THE PROBLEM: Report each line of the data below in which "uniaxial" appears.

*** Opening DATA ***

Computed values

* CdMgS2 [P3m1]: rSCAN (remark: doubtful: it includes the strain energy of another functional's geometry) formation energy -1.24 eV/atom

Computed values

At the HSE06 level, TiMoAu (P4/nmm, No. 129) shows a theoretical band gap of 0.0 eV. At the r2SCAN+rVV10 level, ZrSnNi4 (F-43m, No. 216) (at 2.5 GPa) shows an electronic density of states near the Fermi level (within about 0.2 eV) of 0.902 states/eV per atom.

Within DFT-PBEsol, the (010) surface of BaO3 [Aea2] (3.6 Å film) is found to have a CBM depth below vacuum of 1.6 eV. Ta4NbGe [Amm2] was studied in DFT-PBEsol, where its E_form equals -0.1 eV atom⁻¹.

*** Closing DATA ***
*** Opening DATA ***

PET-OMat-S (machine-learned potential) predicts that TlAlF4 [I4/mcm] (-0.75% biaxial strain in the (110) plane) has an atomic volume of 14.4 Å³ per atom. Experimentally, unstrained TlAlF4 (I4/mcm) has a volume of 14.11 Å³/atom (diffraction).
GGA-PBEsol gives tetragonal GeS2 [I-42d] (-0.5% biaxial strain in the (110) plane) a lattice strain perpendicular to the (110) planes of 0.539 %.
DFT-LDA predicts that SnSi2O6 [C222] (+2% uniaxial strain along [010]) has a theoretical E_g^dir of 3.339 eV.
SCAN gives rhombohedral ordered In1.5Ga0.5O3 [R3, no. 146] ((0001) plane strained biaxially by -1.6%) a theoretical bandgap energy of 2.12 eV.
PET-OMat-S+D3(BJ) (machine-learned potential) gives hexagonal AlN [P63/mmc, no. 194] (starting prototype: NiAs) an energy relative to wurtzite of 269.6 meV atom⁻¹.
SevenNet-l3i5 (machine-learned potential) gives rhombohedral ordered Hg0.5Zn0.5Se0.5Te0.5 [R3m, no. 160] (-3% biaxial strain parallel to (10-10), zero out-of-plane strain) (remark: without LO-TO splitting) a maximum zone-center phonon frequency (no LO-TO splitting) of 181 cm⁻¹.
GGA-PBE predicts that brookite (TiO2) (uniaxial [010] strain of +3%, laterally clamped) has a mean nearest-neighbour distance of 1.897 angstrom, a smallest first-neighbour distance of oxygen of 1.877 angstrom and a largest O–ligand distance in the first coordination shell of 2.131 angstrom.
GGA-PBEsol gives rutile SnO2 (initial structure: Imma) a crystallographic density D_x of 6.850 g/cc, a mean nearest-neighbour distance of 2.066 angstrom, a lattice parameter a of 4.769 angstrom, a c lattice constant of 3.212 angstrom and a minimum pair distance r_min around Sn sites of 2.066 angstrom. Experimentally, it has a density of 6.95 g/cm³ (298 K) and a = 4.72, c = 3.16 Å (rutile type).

*** Closing DATA ***
*** Opening DATA ***

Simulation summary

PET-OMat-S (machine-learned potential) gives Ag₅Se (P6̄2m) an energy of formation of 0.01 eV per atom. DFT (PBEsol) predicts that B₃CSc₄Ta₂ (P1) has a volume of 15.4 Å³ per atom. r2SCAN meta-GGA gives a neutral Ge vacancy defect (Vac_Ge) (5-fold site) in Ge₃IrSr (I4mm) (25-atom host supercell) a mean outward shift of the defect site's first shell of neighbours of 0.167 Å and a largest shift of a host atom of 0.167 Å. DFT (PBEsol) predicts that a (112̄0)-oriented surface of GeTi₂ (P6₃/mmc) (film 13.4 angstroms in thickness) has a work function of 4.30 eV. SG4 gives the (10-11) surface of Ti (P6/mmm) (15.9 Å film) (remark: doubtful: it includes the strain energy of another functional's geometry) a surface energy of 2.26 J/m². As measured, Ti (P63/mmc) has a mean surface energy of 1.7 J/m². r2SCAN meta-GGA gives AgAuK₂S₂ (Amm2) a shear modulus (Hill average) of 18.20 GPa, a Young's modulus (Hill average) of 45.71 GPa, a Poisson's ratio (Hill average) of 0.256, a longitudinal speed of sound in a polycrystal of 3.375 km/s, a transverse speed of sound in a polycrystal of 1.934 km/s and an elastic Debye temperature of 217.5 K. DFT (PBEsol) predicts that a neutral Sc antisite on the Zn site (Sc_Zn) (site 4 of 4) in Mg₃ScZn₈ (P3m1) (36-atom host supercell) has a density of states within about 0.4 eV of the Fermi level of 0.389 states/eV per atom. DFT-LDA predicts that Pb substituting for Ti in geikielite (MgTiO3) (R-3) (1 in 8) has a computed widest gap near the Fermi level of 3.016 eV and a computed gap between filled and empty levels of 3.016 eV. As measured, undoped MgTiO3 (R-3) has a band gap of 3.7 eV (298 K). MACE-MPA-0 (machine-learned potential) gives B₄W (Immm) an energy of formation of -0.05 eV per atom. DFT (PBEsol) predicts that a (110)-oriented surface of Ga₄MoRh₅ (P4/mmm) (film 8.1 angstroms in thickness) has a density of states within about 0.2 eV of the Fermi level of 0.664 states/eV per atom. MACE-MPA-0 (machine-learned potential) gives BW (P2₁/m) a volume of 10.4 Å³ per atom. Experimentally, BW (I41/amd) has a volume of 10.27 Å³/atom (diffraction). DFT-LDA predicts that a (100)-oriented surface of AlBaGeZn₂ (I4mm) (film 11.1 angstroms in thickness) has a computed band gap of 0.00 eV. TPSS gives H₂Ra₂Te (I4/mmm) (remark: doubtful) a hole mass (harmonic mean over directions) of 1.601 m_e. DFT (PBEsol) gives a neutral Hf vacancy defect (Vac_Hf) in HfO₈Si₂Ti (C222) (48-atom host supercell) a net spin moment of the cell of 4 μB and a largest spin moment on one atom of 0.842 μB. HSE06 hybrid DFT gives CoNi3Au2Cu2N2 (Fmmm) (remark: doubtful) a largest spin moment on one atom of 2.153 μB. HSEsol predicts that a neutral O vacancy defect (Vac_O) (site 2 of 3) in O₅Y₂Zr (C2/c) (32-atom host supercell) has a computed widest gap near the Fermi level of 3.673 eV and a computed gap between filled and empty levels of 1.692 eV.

*** Closing DATA ***

OUTPUT OF THE TASK:
DFT-LDA predicts that SnSi2O6 [C222] (+2% uniaxial strain along [010]) has a theoretical E_g^dir of 3.339 eV.
GGA-PBE predicts that brookite (TiO2) (uniaxial [010] strain of +3%, laterally clamped) has a mean nearest-neighbour distance of 1.897 angstrom, a smallest first-neighbour distance of oxygen of 1.877 angstrom and a largest O–ligand distance in the first coordination shell of 2.131 angstrom.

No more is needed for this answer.